DESCRIPTION OF THE TASK | Where the word "lanthanum" shows up in the entries below, please copy the whole line.

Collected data
Calculated properties

When the Ti-Ta-Cr compound TiTaCr [P3m1, trigonal] is calculated with r2SCAN, the average volume per atom is 15.8 Å^3/atom.
When the sodium gallium telluride Na₂Ga₂Te₃ [R32, rhombohedral] is calculated with r²SCANh, the average volume per atom is 30.4 Å^3/atom.
Experimentally, HfV2 (Fd-3m) has a volume of 16.97 Å³/atom (diffraction). When the Hf-V compound HfV₂ [I4₁/amd, tetragonal] (non-spin-polarized) is calculated with r2SCAN, the average volume per atom is 16.2 Å^3/atom.
As measured, MgF2 (P42/mnm) has a volume of 10.88 Å³/atom (diffraction). When rutile MgF2 [P42/mnm] is calculated with r²SCAN0, the average volume per atom is 10.6 Å^3/atom.
We ran r2SCAN on the nickel palladium thallium hydride NiPd₁₁Tl₄H₃ [I4̄m2, tetragonal] (non-spin-polarized) and found that its average volume per atom is 14.1 Å^3/atom.
When the Sc-Ni-Zn-Bi compound ScNiZn₃Bi₄ [P3, trigonal] is calculated with r²SCAN+rVV10, the average volume per atom is 23.2 Å^3/atom.
When LaAg (Pm-3m) is measured, the volume is 26.58 Å³/atom (diffraction). We ran r2SCAN on LaAg [P21/m] (no spin) and found that its average volume per atom is 28.6 Å^3/atom.
We ran r2SCAN on Ni3Pd3Si2B [P-62m] and found that its average volume per atom is 11.6 Å^3/atom.
We ran r²SCAN+rVV10 on the lanthanum magnesium arsenide LaMg₃As₃ [Pnnm, orthorhombic] and found that its average volume per atom is 25.2 Å^3/atom.
We ran r2SCAN on the strontium calcium scandium oxide SrCaSc₂O₅ [P2₁/m, monoclinic] and found that its average volume per atom is 12.8 Å^3/atom.
When YAl3N4 [I-42m] is calculated with r2SCAN, the average volume per atom is 12.1 Å^3/atom.
We ran r²SCAN+U on HfMoO4 [P21/c] and found that its average volume per atom is 11.9 Å^3/atom.
We ran r²SCAN+rVV10 on GeSeS [P1̄, triclinic] and found that its average volume per atom is 28.4 Å^3/atom.
We ran r²SCAN+U on FeZrO4 [P1] and found that its average volume per atom is 12.2 Å^3/atom.
When the niobium tungsten sulfide NbWS₅ [P2₁, monoclinic] is calculated with r²SCAN+rVV10, the average volume per atom is 19.4 Å^3/atom.
We ran r²SCAN+rVV10 on CsTlGe₂Te₃ [P2₁3, cubic] and found that its average volume per atom is 38.0 Å^3/atom.
We ran r2SCAN on the titanium manganese nitride Ti₁₂Mn₁₂N₅ [F4̄3m, cubic] and found that its average volume per atom is 12.7 Å^3/atom.
We ran r²SCAN+rVV10 on the tin ruthenium selenide Sn₂RuSe₆ [C2/m, monoclinic] and found that its average volume per atom is 24.4 Å^3/atom.
As measured, AuSn2 (Pbca) has a volume of 23.72 Å³/atom (diffraction). We ran r2SCAN on AuSn2 [Cmce] (no spin) and found that its average volume per atom is 24.6 Å^3/atom.
We ran r²SCAN+rVV10 on SbAs [R-3m] and found that its average volume per atom is 26.2 Å^3/atom.
We ran r²SCAN+U on Mg3MnFe4Mo4O16 [Cm] and found that its average volume per atom is 11.4 Å^3/atom.
When Ba2CuTaTe5 [Cmcm] is calculated with r2SCAN, the average volume per atom is 37.2 Å^3/atom.
We ran r²SCAN+rVV10 on Ta2SbO7 [P21] and found that its average volume per atom is 12.2 Å^3/atom.
We ran r2SCAN on nickel germanate (Ni₂GeO₄) [Fd3̄m, cubic] and found that its average volume per atom is 9.9 Å^3/atom.
We ran r2SCAN on the calcium titanium oxide Ca₃TiO₅ [Cc, monoclinic] (non-spin-polarized) and found that its average volume per atom is 13.0 Å^3/atom.
When Li₅Mg₃GeN₅ [P1, triclinic] is calculated with r2SCAN, the average volume per atom is 10.2 Å^3/atom.
When the rhenium ruthenium zinc phosphide Re₂RuZn₂P₃ [Pnma, orthorhombic] is calculated with r²SCAN+rVV10, the average volume per atom is 13.6 Å^3/atom.
When the Ti-Mo-Mn compound Ti₆Mo₂Mn₁₁ [P6̄m2, hexagonal] is calculated with r2SCAN, the average volume per atom is 14.2 Å^3/atom.
We ran r²SCAN+rVV10 on the niobium iron nickel arsenide NbFeNiAs [Cmcm, orthorhombic] and found that its average volume per atom is 13.9 Å^3/atom.
In experiments on VO(PO4) (Pnma), the volume is 11.87 Å³/atom (diffraction). We ran r2SCAN on beta-vanadyl phosphate and found that its average volume per atom is 11.9 Å^3/atom.
We ran r²SCAN+rVV10 on the gold tin oxide Au₂Sn₂O₃ [P1̄, triclinic] and found that its average volume per atom is 14.7 Å^3/atom.
When the lanthanum zirconium oxide LaZrO₂ [P4̄m2, tetragonal] is calculated with r2SCAN, the average volume per atom is 18.1 Å^3/atom.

FINAL ANSWER |
We ran r²SCAN+rVV10 on the lanthanum magnesium arsenide LaMg₃As₃ [Pnnm, orthorhombic] and found that its average volume per atom is 25.2 Å^3/atom.
When the lanthanum zirconium oxide LaZrO₂ [P4̄m2, tetragonal] is calculated with r2SCAN, the average volume per atom is 18.1 Å^3/atom.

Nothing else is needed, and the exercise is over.